This specification defines WebVTT, the Web Video Text Tracks format. Its main use is for marking up external text track resources in connection with the HTML <track> element. WebVTT files provide captions or subtitles for video content, and also text video descriptions, chapters for content navigation, and more generally any form of metadata that is time-aligned with audio or video content.


Table of Contents


WebVTT is a simple caption file basically

The main use for WebVTT files is captioning or subtitling video content. Here is a sample file that captions an interview:

WEBVTT

00:11.000 --> 00:13.000
<v Roger Bingham>We are in New York City

00:13.000 --> 00:16.000
<v Roger Bingham>We’re actually at the Lucern Hotel, just down the street

00:16.000 --> 00:18.000
<v Roger Bingham>from the American Museum of Natural History

00:18.000 --> 00:20.000
<v Roger Bingham>And with me is Neil deGrasse Tyson

00:20.000 --> 00:22.000
<v Roger Bingham>Astrophysicist, Director of the Hayden Planetarium

00:22.000 --> 00:24.000
<v Roger Bingham>at the AMNH.

00:24.000 --> 00:26.000
<v Roger Bingham>Thank you for walking down here.

00:27.000 --> 00:30.000
<v Roger Bingham>And I want to do a follow-up on the last conversation we did.

00:30.000 --> 00:31.500 align:right size:50%
<v Roger Bingham>When we e-mailed—

00:30.500 --> 00:32.500 align:left size:50%
<v Neil deGrasse Tyson>Didn’t we talk about enough in that conversation?

00:32.000 --> 00:35.500 align:right size:50%
<v Roger Bingham>No! No no no no; 'cos 'cos obviously 'cos

00:32.500 --> 00:33.500 align:left size:50%
<v Neil deGrasse Tyson><i>Laughs</i>

00:35.500 --> 00:38.000
<v Roger Bingham>You know I’m so excited my glasses are falling off here.


Caption cues with multiple lines

These captions on a public service announcement video demonstrate line breaking:

WEBVTT

00:01.000 --> 00:04.000
Never drink liquid nitrogen.

00:05.000 --> 00:09.000
— It will perforate your stomach.
— You could die.

• [Task directions]
Using the WebVTT text, answer each of these briefly.
(a) With which HTML element are the external text track resources connected?
(b) In the interview captions, at what hotel does Roger Bingham say they are?
(c) What do the captions on the public service announcement video demonstrate?

• [Data block]
0.882], ["Al", 0.343, 0.8827, 0.8188], ["Ga", 0.928, 0.2381, 0.7997], ["Ga", 0.8522, 0.6272, 0.6932], ["Ga", 0.3972, 0.1368, 0.5324], ["Al", 0.6129, 0.8686, 0.5833], ["O", 0.0324, 0.1955, 0.9526], ["O", 0.032, 0.7162, 0.8172], ["O", 0.3194, 0.4178, 0.6743], ["Al", 0.2022, 0.6874, 0.5409], ["Ga", 0.4579, 0.6553, 0.7683], ["Al", 0.0681, 0.8571, 0.839], ["O", 0.2299, 0.2172, 0.6485], ["O", 0.6811, 0.2621, 0.5168], ["Al", 0.9743, 0.1738, 0.9015], ["O", 0.4125, 0.4874, 0.8751], ["Ga", 0.1028, 0.0298, 0.7671], ["Al", 0.2427, 0.0039, 0.897], ["Al", 0.2259, 0.5549, 0.7657], ["O", 0.4503, 0.0101, 0.8071], ["O", 0.4861, 0.2462, 0.5608], ["O", 0.7692, 0.2097, 0.8202], ["O", 0.1691, 0.5216, 0.8253], ["O", 0.3865, 0.3592, 0.458], ["O", 0.5852, 0.6896, 0.9679], ["O", 0.8789, 0.1564, 0.7475], ["Al", 0.0397, 0.4449, 0.7347], ["Al", 0.7028, 0.1295, 0.5529], ["Ga", 0.2813, 0.8036, 0.7204], ["O", 0.6062, 0.1737, 0.7575], ["Ga", 0.8091, 0.4797, 0.7913], ["O", 0.7177, 0.1124, 0.6838], ["Al", 0.7158, 0.6828, 0.5405], ["O", 0.06, 0.3084, 0.7011], ["Ga", 0.644, 0.4614, 0.7252], ["Al", 0.1179, 0.195, 0.5206], ["Al", 0.3747, 0.055, 0.7564], ["O", 0.5208, 0.4808, 0.5117], ["O", 0.0775, 0.3434, 0.5313], ["O", 0.1947, 0.683, 0.4867], ["O", 0.1958, 0.8288, 0.5658], ["O", 0.3602, 0.0857, 0.5887], ["O", 0.6653, 0.3645, 0.8681], ["O", 0.8719, 0.3612, 0.4761], ["O", 0.8982, 0.3895, 0.9832], ["O", 0.4157, 0.8783, 0.9786], ["O", 0.1023, 0.5888, 0.5644], ["O", 0.6315, 0.8814, 0.8913], ["Al", 0.1654, 0.6419, 0.9334], ["O", 0.2856, 0.4031, 0.5812], ["Al", 0.6292, 0.2717, 0.8033], ["O", 0.9512, 0.4956, 0.6904], ["O", 0.9989, 0.2691, 0.855], ["O", 0.3715, 0.1965, 0.7294], ["O", 0.1591, 0.5284, 0.9686], ["O", 0.5878, 0.46, 0.5888], ["O", 0.9154, 0.9237, 0.6703], ["O", 0.7034, 0.6031, 0.6592], ["Al", 0.6691, 0.9541, 0.6769], ["O", 0.7185, 0.8782, 0.6298], ["O", 0.2694, 0.2028, 0.5037], ["O", 0.3634, 0.3963, 0.9799], ["O", 0.798, 0.5835, 0.5696], ["O", 0.8369, 0.2731, 0.9093], ["Al", 0.7447, 0.2488, 0.651], ["O", 0.0267, 0.9452, 0.5131], ["O", 0.1339, 0.1058, 0.8796], ["O", 0.534, 0.5809, 0.7214], ["O", 0.4381, 0.7832, 0.8501], ["O", 0.4048, 0.0342, 0.8936], ["O", 0.369, 0.534, 0.793], ["O", 0.4942, 0.0659, 0.4942], ["O", 0.3019, 0.6746, 0.9141], ["O", 0.3606, 0.871, 0.4717], ["O", 0.2678, 0.3017, 0.8433], ["Ga", 0.8006, 0.4242, 0.893], ["O", 0.2125, 0.9767, 0.9496], ["Al", 0.9584, 0.7434, 0.9143], ["O", 0.7508, 0.524, 0.9385], ["O", 0.0156, 0.9125, 0.7899], ["O", 0.3418, 0.6609, 0.5651], ["Ga", 0.4794, 0.5869, 0.5801], ["Al", 0.5219, 0.1287, 0.6078], ["Al", 0.0859, 0.9441, 0.5688], ["O", 0.9021, 0.2222, 0.6578], ["O", 0.3022, 0.6322, 0.721], ["O", 0.8069, 0.7464, 0.9133], ["O", 0.6127, 0.1055, 0.8786], ["O", 0.0832, 0.1766, 0.7903], ["O", 0.6537, 0.0253, 0.9623], ["Ga", 0.3223, 0.7913, 0.6029], ["Al", 0.8654, 0.9177, 0.5295], ["O", 0.2165, 0.8901, 0.856], ["O", 0.7098, 0.9452, 0.7355], ["O", 0.0456, 0.6232, 0.8953], ["O", 0.7391, 0.8361, 0.5474], ["O", 0.3401, 0.7771, 0.7766], ["Al", 0.5998, 0.7829, 0.8454], ["O", 0.1843, 0.6257, 0.6434], ["O", 0.3795, 0.9476, 0.7168], ["Al", 0.4442, 0.9038, 0.6659], ["O", 0.4654, 0.8667, 0.6087], ["Al", 0.0195, 0.7528, 0.7599], ["O", 0.0421, 0.4385, 0.6162], ["Al", 0.1432, 0.2194, 0.841], ["Al", 0.736, 0.0998, 0.7393], ["Ga", 0.5104, 0.3582, 0.8853], ["O", 0.5645, 0.8139, 0.6865], ["Al", 0.5741, 0.3618, 0.5431], ["O", 0.8611, 0.8576, 0.4746], ["Al", 0.9489, 0.3739, 0.6533], ["O", 0.1935, 0.4102, 0.7479], ["O", 0.8714, 0.749, 0.7388], ["Ga", 0.804, 0.9049, 0.8788], ["O", 0.5962, 0.7315, 0.7885], ["O", 0.5939, 0.0241, 0.5705], ["Al", 0.0497, 0.6002, 0.6208], ["O", 0.0565, 0.7487, 0.958], ["O", 0.5854, 0.7054, 0.5708], ["O", 0.4461, 0.6102, 0.6412], ["O", 0.2515, 0.001, 0.784], ["O", 0.7022, 0.6577, 0.486]]}, "definitions": "The barrier for holes is the channel's valence edge less the insulator's, and that for electrons is the insulator's conduction edge less the channel's. By our own rule, the glass's valence edge passes over one filled level for every 20 anions, which in oxides usually puts it 0.2 to 0.7 eV under the highest, and with nitrogen can put it further. Its conduction edge passes over up to as many empty levels that are spread over fewer than ten atoms.", "run_times": ["r²SCAN and HSE06 on the channel's crystal in our DFT code (8 atoms): 44 s on 16 vCPUs (Intel Xeon).", "melt, quench and vibrations of the glass with PET-MAD, 6 runs (125 atoms): 1,809 to 3,033 s each on 4 vCPUs (AMD EPYC, Intel Xeon).", "r²SCAN relaxation of the glass in our DFT code, 6 runs (125 atoms): 130 to 569 s each on 16 vCPUs (AMD EPYC).", "levels of the glass in our DFT code, once with HSE06 and twice with dielectric-dependent PBE0, 6 runs (125 atoms): 205 to 572 s each on 16 vCPUs (AMD EPYC, Intel Xeon).", "melt and quench of the insulator on the channel with PET-MAD, 10 runs (254 atoms): 967 to 1,960 s each on 16 vCPUs (AMD EPYC, Intel Xeon).", "r²SCAN relaxation of the stack in our DFT code, 10 runs (254 atoms): 199 to 619 s each on 16 vCPUs (AMD EPYC, Intel Xeon)."]}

• [Reply]
(a) The <track> element
(b) The Lucern Hotel
(c) Line breaking